[WHAT YOU NEED TO DO]
Among the records below, find each line that includes the string "highest" and copy it.

[DATA SHOWN]
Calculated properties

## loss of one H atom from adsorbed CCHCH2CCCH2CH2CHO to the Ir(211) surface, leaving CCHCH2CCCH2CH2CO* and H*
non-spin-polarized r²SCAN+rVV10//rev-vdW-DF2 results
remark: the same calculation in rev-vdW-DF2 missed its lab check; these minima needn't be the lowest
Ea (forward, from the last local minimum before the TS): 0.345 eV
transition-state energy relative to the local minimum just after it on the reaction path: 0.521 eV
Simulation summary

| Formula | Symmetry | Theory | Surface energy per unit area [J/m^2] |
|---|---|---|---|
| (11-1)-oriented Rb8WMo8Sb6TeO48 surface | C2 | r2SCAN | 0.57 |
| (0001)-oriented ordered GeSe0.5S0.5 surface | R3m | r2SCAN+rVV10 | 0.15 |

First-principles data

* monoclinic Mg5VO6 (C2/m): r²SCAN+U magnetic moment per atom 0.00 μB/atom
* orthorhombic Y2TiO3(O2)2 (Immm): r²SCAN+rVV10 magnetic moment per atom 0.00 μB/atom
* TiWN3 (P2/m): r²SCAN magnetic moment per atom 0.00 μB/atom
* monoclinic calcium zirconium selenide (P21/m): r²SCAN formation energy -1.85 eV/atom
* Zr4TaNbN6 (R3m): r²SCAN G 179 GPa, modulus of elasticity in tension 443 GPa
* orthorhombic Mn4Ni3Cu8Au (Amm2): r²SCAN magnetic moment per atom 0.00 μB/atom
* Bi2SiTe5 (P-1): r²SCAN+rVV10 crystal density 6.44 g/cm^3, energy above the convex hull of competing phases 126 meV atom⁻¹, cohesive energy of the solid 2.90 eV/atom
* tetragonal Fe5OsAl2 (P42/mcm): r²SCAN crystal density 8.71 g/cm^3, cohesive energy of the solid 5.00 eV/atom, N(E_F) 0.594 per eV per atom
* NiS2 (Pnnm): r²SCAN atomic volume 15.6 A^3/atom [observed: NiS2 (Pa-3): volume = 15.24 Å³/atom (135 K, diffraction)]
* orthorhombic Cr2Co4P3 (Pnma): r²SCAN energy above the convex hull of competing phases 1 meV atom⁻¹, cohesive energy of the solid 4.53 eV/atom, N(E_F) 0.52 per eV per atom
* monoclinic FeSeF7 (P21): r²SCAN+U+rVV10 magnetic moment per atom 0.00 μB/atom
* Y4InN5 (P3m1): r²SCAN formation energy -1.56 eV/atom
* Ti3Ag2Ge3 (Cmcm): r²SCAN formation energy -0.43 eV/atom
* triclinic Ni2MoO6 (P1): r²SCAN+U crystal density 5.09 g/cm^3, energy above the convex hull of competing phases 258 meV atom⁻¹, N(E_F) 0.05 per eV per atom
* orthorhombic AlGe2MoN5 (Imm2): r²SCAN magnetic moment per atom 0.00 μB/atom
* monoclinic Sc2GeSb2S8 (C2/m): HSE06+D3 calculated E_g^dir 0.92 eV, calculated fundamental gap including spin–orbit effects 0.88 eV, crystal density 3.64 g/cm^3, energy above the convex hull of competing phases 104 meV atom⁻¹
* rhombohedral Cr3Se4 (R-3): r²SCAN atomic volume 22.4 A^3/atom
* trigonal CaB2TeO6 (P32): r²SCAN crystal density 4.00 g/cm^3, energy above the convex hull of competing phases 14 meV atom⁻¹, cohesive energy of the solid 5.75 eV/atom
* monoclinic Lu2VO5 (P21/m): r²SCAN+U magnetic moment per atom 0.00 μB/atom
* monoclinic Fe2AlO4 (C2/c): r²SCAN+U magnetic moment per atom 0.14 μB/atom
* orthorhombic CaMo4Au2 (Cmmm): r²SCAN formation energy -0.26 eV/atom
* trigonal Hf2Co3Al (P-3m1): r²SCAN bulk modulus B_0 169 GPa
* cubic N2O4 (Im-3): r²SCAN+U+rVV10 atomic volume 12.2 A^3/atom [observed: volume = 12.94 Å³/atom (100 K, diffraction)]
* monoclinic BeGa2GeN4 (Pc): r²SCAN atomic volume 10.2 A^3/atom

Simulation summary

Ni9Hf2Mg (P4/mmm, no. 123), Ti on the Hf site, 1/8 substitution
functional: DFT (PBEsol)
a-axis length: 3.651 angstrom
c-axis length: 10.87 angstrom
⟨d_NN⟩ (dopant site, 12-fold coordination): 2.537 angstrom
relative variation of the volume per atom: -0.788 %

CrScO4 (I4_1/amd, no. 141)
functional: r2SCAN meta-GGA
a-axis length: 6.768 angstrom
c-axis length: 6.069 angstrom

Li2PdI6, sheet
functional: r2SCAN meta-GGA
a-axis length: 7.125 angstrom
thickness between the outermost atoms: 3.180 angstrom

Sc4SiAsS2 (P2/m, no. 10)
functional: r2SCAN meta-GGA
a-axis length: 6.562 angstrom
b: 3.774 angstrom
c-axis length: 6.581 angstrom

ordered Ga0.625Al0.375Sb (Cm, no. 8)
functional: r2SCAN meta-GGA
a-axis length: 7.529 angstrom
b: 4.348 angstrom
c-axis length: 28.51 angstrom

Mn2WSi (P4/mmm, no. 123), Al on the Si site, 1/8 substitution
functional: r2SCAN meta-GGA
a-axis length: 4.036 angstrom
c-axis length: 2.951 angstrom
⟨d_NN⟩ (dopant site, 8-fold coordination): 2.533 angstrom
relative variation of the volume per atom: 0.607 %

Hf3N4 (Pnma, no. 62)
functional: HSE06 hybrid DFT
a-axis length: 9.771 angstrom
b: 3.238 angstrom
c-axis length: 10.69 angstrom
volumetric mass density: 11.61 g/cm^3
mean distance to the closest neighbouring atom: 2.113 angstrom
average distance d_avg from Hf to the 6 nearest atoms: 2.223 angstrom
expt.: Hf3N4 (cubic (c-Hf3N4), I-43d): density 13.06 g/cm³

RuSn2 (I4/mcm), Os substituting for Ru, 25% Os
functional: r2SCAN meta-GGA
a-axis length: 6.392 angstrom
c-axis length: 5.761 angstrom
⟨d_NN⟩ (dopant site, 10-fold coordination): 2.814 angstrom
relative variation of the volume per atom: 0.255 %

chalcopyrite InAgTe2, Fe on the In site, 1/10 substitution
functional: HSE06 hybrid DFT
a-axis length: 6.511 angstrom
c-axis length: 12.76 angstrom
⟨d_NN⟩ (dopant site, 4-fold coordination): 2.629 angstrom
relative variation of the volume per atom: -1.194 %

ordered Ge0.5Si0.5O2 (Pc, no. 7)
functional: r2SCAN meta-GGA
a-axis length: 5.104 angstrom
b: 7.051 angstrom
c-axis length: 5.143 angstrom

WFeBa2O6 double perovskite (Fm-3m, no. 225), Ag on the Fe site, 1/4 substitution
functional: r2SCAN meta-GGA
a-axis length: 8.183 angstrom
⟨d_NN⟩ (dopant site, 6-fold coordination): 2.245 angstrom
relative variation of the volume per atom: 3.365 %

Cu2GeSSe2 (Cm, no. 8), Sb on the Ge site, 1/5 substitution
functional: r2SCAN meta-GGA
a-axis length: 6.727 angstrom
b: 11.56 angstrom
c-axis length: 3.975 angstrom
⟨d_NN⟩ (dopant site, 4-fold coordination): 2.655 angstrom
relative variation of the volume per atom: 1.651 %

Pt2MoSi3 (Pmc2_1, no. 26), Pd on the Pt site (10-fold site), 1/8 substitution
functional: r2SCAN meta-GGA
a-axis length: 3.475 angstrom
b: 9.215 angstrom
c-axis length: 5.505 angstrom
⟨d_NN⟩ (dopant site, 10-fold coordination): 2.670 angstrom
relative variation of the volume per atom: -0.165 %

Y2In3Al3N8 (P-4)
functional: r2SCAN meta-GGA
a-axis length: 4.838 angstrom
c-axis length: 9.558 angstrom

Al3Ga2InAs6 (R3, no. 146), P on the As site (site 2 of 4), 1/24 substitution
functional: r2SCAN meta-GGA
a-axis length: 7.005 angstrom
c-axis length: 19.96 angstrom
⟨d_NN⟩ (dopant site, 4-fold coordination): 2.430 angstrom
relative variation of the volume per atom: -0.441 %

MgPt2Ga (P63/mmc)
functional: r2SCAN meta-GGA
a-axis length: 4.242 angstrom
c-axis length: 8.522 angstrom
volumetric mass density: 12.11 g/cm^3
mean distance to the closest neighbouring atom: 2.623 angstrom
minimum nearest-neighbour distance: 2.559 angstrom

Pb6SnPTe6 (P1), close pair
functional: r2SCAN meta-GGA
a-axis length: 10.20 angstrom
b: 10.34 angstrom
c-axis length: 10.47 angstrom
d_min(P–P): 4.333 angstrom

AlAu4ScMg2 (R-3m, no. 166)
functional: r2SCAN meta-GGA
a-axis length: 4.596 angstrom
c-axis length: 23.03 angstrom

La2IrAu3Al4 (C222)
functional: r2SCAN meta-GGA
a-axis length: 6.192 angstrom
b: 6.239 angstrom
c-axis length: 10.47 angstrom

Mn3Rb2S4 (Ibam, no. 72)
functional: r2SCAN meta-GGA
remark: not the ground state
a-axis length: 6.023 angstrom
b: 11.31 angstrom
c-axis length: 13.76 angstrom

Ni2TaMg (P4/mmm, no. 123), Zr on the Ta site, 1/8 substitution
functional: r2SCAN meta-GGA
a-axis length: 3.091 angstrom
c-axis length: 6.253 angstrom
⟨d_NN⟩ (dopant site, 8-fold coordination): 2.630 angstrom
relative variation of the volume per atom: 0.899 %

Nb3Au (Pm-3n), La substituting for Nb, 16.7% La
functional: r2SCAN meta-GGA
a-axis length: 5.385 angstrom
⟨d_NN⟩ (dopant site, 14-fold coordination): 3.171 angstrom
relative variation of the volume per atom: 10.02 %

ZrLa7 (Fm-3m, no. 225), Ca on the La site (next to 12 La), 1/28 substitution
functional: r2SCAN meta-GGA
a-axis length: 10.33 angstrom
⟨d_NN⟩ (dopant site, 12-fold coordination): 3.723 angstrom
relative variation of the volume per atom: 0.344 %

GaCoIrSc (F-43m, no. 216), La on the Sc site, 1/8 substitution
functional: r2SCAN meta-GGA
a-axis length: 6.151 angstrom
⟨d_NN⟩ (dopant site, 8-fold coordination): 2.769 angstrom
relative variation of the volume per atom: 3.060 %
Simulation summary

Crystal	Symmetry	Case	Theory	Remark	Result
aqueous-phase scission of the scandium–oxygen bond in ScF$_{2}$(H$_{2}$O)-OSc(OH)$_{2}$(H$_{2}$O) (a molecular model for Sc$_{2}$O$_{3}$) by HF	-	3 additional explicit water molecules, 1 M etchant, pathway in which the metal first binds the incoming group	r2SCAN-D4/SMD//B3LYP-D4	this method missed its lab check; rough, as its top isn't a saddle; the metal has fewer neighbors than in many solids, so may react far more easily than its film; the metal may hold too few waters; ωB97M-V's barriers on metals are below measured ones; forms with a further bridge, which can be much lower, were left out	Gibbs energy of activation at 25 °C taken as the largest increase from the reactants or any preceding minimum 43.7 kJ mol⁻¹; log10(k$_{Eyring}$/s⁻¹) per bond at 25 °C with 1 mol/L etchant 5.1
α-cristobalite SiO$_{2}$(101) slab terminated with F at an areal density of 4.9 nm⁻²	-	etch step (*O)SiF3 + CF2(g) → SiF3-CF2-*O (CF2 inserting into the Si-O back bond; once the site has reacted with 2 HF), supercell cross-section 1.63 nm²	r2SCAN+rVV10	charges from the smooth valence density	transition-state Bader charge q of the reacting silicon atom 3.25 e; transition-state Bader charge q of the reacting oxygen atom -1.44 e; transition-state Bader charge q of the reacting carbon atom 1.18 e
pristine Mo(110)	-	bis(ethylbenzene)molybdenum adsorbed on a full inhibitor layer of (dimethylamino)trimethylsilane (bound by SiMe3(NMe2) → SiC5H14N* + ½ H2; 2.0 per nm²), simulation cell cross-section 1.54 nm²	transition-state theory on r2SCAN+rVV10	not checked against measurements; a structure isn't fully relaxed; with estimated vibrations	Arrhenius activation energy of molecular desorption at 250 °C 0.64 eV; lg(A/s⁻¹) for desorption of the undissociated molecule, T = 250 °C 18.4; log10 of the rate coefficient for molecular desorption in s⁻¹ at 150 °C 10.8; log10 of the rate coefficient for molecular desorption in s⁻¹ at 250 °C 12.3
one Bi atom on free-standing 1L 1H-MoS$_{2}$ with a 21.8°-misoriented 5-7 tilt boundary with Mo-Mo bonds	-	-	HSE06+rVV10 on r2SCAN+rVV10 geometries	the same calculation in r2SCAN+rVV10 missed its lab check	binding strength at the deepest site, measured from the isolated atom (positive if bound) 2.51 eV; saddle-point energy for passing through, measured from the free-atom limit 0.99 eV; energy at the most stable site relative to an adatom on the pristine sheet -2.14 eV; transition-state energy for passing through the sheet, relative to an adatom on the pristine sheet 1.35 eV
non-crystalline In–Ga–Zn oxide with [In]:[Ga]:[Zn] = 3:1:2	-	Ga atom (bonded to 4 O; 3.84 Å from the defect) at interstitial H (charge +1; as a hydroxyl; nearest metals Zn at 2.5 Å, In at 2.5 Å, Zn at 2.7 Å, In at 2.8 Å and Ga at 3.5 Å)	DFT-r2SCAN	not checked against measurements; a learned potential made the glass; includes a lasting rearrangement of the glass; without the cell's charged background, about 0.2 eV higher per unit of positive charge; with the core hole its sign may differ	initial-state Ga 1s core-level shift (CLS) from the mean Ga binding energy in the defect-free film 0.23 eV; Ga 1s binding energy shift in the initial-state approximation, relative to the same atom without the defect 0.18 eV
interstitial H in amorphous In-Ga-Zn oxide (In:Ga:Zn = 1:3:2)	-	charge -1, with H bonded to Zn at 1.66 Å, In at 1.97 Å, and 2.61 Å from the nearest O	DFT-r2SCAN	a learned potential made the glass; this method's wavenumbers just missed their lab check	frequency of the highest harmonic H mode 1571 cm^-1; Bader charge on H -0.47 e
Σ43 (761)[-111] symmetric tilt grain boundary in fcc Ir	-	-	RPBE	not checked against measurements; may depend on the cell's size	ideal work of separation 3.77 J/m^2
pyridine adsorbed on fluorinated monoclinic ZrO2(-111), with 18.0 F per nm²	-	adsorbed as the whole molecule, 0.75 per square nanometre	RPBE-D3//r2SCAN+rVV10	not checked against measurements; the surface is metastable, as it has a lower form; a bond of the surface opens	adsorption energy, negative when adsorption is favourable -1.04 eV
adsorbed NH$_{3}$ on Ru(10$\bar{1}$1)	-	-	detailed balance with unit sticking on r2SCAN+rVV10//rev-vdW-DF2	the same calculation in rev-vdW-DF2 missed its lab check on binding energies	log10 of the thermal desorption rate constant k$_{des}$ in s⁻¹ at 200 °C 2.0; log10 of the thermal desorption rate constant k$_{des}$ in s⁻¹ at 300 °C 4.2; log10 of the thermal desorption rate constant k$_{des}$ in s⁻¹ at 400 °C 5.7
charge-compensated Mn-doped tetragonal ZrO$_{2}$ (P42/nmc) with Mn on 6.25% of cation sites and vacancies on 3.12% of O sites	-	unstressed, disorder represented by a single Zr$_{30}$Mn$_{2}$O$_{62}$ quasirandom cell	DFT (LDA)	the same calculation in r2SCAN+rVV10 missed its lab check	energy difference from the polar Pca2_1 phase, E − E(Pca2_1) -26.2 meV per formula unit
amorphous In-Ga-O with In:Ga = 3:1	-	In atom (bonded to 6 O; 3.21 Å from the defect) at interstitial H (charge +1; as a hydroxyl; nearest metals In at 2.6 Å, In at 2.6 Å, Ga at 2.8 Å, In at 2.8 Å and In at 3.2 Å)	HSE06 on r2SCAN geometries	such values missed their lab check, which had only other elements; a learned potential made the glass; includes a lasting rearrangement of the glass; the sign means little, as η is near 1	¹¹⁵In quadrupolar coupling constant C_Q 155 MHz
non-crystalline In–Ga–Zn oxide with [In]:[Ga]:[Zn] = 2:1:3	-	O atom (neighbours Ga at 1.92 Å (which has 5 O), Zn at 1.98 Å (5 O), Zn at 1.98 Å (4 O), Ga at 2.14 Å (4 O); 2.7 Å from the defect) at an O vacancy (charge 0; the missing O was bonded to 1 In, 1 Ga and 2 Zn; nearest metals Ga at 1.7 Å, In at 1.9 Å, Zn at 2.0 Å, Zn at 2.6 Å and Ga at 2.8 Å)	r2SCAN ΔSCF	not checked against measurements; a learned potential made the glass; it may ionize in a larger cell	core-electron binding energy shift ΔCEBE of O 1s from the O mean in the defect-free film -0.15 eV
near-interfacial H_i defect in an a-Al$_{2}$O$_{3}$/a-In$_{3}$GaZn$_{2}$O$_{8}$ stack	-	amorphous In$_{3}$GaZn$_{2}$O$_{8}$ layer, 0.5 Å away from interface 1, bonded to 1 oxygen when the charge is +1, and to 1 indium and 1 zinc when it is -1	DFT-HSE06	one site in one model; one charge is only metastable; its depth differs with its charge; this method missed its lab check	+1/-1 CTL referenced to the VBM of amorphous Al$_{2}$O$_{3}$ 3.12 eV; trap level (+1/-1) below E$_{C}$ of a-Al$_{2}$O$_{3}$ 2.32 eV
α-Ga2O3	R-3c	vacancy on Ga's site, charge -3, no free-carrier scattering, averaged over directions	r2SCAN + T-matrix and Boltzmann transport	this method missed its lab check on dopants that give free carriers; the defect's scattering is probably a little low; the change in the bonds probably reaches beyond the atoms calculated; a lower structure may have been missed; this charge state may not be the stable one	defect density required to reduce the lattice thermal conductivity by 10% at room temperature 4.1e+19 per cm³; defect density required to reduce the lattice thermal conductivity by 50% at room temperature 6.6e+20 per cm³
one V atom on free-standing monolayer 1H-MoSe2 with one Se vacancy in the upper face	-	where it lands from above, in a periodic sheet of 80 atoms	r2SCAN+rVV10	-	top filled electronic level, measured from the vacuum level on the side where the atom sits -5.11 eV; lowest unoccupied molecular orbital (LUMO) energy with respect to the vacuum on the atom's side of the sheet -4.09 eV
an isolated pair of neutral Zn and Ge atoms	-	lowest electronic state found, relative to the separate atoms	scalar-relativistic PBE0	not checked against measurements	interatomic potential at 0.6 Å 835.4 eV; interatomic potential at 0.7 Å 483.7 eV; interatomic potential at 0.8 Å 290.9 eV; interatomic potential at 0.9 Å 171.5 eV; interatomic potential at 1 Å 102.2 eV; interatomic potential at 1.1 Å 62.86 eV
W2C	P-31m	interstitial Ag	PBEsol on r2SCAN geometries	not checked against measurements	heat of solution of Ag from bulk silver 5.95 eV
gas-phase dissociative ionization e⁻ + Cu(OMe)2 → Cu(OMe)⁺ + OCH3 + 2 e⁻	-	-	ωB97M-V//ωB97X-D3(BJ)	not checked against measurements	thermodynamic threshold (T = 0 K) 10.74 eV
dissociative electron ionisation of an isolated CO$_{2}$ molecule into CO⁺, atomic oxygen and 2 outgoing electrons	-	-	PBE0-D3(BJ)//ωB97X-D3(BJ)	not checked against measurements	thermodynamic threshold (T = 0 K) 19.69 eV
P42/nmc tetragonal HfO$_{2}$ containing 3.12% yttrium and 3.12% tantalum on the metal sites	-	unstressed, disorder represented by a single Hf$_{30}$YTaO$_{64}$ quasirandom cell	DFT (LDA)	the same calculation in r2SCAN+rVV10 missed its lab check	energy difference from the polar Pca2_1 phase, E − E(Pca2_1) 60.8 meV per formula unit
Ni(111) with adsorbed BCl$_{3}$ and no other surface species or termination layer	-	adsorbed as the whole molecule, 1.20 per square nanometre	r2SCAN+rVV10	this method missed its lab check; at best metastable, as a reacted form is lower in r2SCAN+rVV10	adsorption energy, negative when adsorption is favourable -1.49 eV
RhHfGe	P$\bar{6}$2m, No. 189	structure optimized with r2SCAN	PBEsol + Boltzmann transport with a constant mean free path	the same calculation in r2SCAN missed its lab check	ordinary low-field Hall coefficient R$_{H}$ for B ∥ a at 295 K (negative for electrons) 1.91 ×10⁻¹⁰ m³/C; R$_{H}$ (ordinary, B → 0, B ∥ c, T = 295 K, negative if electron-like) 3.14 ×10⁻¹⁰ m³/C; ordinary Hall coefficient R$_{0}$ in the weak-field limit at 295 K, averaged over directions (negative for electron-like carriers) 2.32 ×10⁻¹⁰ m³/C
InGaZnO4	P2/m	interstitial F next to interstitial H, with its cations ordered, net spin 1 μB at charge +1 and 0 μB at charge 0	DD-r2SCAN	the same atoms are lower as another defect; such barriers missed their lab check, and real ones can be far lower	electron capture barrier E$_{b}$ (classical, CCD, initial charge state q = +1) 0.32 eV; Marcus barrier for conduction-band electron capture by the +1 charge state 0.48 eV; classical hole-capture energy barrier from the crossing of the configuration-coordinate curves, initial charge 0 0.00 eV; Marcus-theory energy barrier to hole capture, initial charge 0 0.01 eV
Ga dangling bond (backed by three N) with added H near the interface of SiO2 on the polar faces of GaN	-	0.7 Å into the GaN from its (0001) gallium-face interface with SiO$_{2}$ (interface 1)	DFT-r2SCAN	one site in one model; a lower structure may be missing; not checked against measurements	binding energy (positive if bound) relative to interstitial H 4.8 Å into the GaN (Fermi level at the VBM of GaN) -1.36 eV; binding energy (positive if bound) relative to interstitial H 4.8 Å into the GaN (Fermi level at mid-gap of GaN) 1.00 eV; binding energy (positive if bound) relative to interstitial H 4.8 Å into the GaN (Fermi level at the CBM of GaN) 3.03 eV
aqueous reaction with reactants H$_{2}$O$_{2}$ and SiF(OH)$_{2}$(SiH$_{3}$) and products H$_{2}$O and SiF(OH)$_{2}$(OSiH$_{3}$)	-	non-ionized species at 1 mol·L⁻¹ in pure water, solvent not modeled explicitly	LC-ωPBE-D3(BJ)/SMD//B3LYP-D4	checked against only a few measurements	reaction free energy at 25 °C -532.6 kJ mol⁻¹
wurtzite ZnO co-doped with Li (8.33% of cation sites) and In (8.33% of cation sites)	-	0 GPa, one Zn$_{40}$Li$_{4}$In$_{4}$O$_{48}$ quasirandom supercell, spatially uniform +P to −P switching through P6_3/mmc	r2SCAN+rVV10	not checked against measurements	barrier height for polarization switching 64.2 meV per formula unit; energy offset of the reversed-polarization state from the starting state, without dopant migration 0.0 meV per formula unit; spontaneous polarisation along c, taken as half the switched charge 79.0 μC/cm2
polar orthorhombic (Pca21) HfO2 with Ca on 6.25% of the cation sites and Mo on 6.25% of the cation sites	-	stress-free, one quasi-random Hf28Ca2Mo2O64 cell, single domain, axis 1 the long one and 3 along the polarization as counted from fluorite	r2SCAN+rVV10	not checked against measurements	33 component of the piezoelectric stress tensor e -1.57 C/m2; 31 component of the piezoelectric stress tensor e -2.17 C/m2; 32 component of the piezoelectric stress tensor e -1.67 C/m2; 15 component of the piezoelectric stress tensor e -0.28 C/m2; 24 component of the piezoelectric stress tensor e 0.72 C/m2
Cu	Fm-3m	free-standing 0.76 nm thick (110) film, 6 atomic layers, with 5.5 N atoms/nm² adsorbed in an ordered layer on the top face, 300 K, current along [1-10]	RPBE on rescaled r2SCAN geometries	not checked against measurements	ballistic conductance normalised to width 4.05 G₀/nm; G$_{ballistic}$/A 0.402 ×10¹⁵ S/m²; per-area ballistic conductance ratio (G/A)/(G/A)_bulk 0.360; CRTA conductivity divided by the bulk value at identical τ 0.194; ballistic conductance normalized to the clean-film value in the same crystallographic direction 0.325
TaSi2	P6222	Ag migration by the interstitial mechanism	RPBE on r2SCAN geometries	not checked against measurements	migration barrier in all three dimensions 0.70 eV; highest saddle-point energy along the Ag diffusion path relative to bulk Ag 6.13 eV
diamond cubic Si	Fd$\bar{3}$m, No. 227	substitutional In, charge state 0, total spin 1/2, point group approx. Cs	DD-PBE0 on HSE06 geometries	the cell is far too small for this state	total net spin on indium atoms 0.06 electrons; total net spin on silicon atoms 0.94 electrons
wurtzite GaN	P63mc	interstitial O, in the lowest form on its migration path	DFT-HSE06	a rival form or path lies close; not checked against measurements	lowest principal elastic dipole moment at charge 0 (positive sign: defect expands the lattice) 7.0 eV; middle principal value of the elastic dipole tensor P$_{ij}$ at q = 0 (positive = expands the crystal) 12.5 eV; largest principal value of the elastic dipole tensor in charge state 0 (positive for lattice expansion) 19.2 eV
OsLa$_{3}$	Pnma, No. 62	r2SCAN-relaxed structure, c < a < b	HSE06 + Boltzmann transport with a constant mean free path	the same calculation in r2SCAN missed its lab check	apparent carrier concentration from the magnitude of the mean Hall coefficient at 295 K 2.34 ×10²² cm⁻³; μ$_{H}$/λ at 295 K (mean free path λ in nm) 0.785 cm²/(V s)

[RESULT OF THIS TASK]
interstitial H in amorphous In-Ga-Zn oxide (In:Ga:Zn = 1:3:2)	-	charge -1, with H bonded to Zn at 1.66 Å, In at 1.97 Å, and 2.61 Å from the nearest O	DFT-r2SCAN	a learned potential made the glass; this method's wavenumbers just missed their lab check	frequency of the highest harmonic H mode 1571 cm^-1; Bader charge on H -0.47 e
TaSi2	P6222	Ag migration by the interstitial mechanism	RPBE on r2SCAN geometries	not checked against measurements	migration barrier in all three dimensions 0.70 eV; highest saddle-point energy along the Ag diffusion path relative to bulk Ag 6.13 eV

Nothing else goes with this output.